Sorry, yeah I misinterpreted. I would think for the well being of your children it would be wise to not let them see any strife in you. I don't think that will affect the way your wife would see it, as you were just fine w/ the status quot. BUT. I should inform you I have no children of my own. But I would think that is the right approach as far as the children are concerned.

Posted
Sorry, yeah I misinterpreted. I would think for the well being of your children it would be wise to not let them see any strife in you. I don't think that will affect the way your wife would see it, as you were just fine w/ the status quot. BUT. I should inform you I have no children of my own. But I would think that is the right approach as far as the children are concerned.

 

That's sound advice.
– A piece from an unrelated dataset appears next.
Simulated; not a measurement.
{"formula": "MnRuO4", "space_group": "I4_1md", "property": "surface energy and work function", "of": {"face": "(1 1 0)", "termination": "2 O, with MnRu at 0.88 Å beneath it as cut"}, "method": {"name": "r²SCAN on a slab", "program": "dft", "known_error": "In our r²SCAN tests on four faces of Fe and Ni, work functions were 0.25 to 1.0 eV too low, and Fe's mean surface energy matched measurement; other magnets' are untested."}, "notes": ["The slab was started in the crystal's magnetic order, and no other was tried at the face.", "The surface stress is rough: in our test on one face of a metal, it went from 0.8 to 1.9 N/m with the mesh and the thickness.", "The moments are sizes, for each element's outermost atoms, however deep those lie. Each is within a sphere whose radius is about 0.4 of its atom's shortest bond, so a change in that bond at the face changes the value by that alone.", "The cut breaks 7.6 Mn–O (1.91 Å) and 7.6 Ru–O (1.93 Å) bonds per nm², for the two new faces together.", "The slab's atoms weren't shaken in DFT, so any distortion that orders the orbitals at the face may have been missed. In our tests with a U on six faces whose ions have a choice of orbitals, shaking lowered two surface energies, by 12 and 23%.", "The slab is bare and stoichiometric. A learned potential (PET-OMat) chose its cut and starting positions, from which r²SCAN relaxed it. A reconstruction may have been missed, and no other thickness was tried.", "The remaining notes are on the crystal's structure and ground state.", "Without a U, r²SCAN can turn an insulating oxide or halide with moments into a metal.", "r²SCAN can give a metal moments that are too large, or that the real one lacks, and can choose the wrong order."], "caution": "Some of these results are doubtful; see the notes after them.", "structure": {"cell": {"a": 6.336, "c": 5.91}, "sites": [["Mn", "4a", 0, 0, 0], ["Ru", "4a", 0, 0, 0.4979], ["O", "8b", 0, 0.1982, 0.2388], ["O", "8b", 0, 0.1956, 0.7564]], "relaxed_in": "r²SCAN", "starting_structure": "a calculated one from the Alexandria database", "slab": {"atoms": 36, "thickness_A": 13.4, "surface_cell": {"a": 5.37, "b": 5.37, "gamma": 113.2}}}, "values": {"surface_energy_J_per_m2": 1.53, "work_function_eV": 6.4, "tensile_surface_stress_averaged_over_directions_N_per_m": 1.0, "outer_atoms_move_out_from_slab_middle_A": {"O": 0.13}, "moment_within_spheres_of_topmost_atoms_μB": {"Mn": 3.14, "Ru": 1.36}, "their_moment_within_spheres_in_the_crystal_μB": {"Mn": 2.47, "Ru": 0.95}}, "ground_state": {"method": "r²SCAN", "program": "dft", "energy_above_hull_meV_per_atom": 4, "magnetic_order": "antiferromagnetic"}, "notes_on_the_results": {"notes": ["The slab has a gap of 0.14 eV, at whose middle the Fermi level is taken.", "In r²SCAN+U (U = 1.7 eV on Mn) the crystal is a metal. Here it's relaxed and cut without the U, which our slabs keep only for closed shells, or for magnets with a clear gap. The slab's d or f electrons may still have settled in other orbitals than the crystal's, which isn't checked directly.", "The remaining notes are on the crystal's structure and ground state.", "The ground state leaves out spin–orbit coupling, which is strong on Ru, and can change or remove the moments, and with them the order and any gap."]}, "run_times": {"this_property": ["The learned potential PET-OMat, first guess at the structure, which DFT may not use (12 atoms): 9 s on 4 vCPUs (AMD EPYC).", "The learned potential PET-OMat, screening and relaxations of candidate slabs, 3 runs (at most 96 atoms): from 61 s (1 face) to 3.6 min (13 faces) on 16 vCPUs (Intel Xeon), summing to 6.4 min.", "r²SCAN relaxation in a fixed cell, 3 runs (spin-polarised, cell with vacuum): from 59 s (48 atoms, 42 k-points, 6 steps) to 4.0 min (36 atoms, 49 k-points, 8 steps) on 16 vCPUs, summing to 6.3 min.", "r²SCAN single point, 6 runs (spin-polarised): from 60 s (12 atoms, 1,815 k-points) to 3.6 min (36 atoms, 121 k-points, cell with vacuum) on 16 vCPUs, summing to 12 min.", "r²SCAN single point with band energies (36 atoms, 121 k-points, bands at 38 k-points, spin-polarised, cell with vacuum): 5.8 min on 16 vCPUs (Intel Xeon).", "Together these used 8.2 vCPU-hours.", "These runs were for 3 cuts of its faces together."]}}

I'd suggest keeping your children's lives as normal as possible.

 

Raising your children is a partnership you and your wife will share for the rest of your lives. That isn't going to change regardless of your marital situation.

 

If you can both agree on informing your children of the decision and comforting them and assuring them that it doesn't change you or your wife's feelings of love for them, I'd consider that a good thing.

 

Ultimately, it's your decision on whether to make waves and be emotional around your children or to be cool and to keep their involvement limited. I think the latter would be the higher road. Even if your wife has something to hide, your kids shouldn't be involved or used against her.

 

It's rough. Take some time for yourself to handle the situation and cope. Friends, family, etc are a great option to discuss your feelings. Best wishes.

  • Author
Posted

Thank you all for your support. Ive been in my office trying to figure out some answers on the net, came across this site and all I can say ... is thank you

  • Author
Posted

Just found out we are having another baby. My wife states that the pregnacy did not sit well with her but is willing to give it 100% towards our family. Her sister is even going to stay with us for a while. Should help out alot. (less stress on my wife). You know what they say about los Angeles smog, it makes you nuts. anyways I feel 100% better.

bye for good

Posted

Congratulations - I hope eveything turns out smooth as butter for you. GOOD LUCK!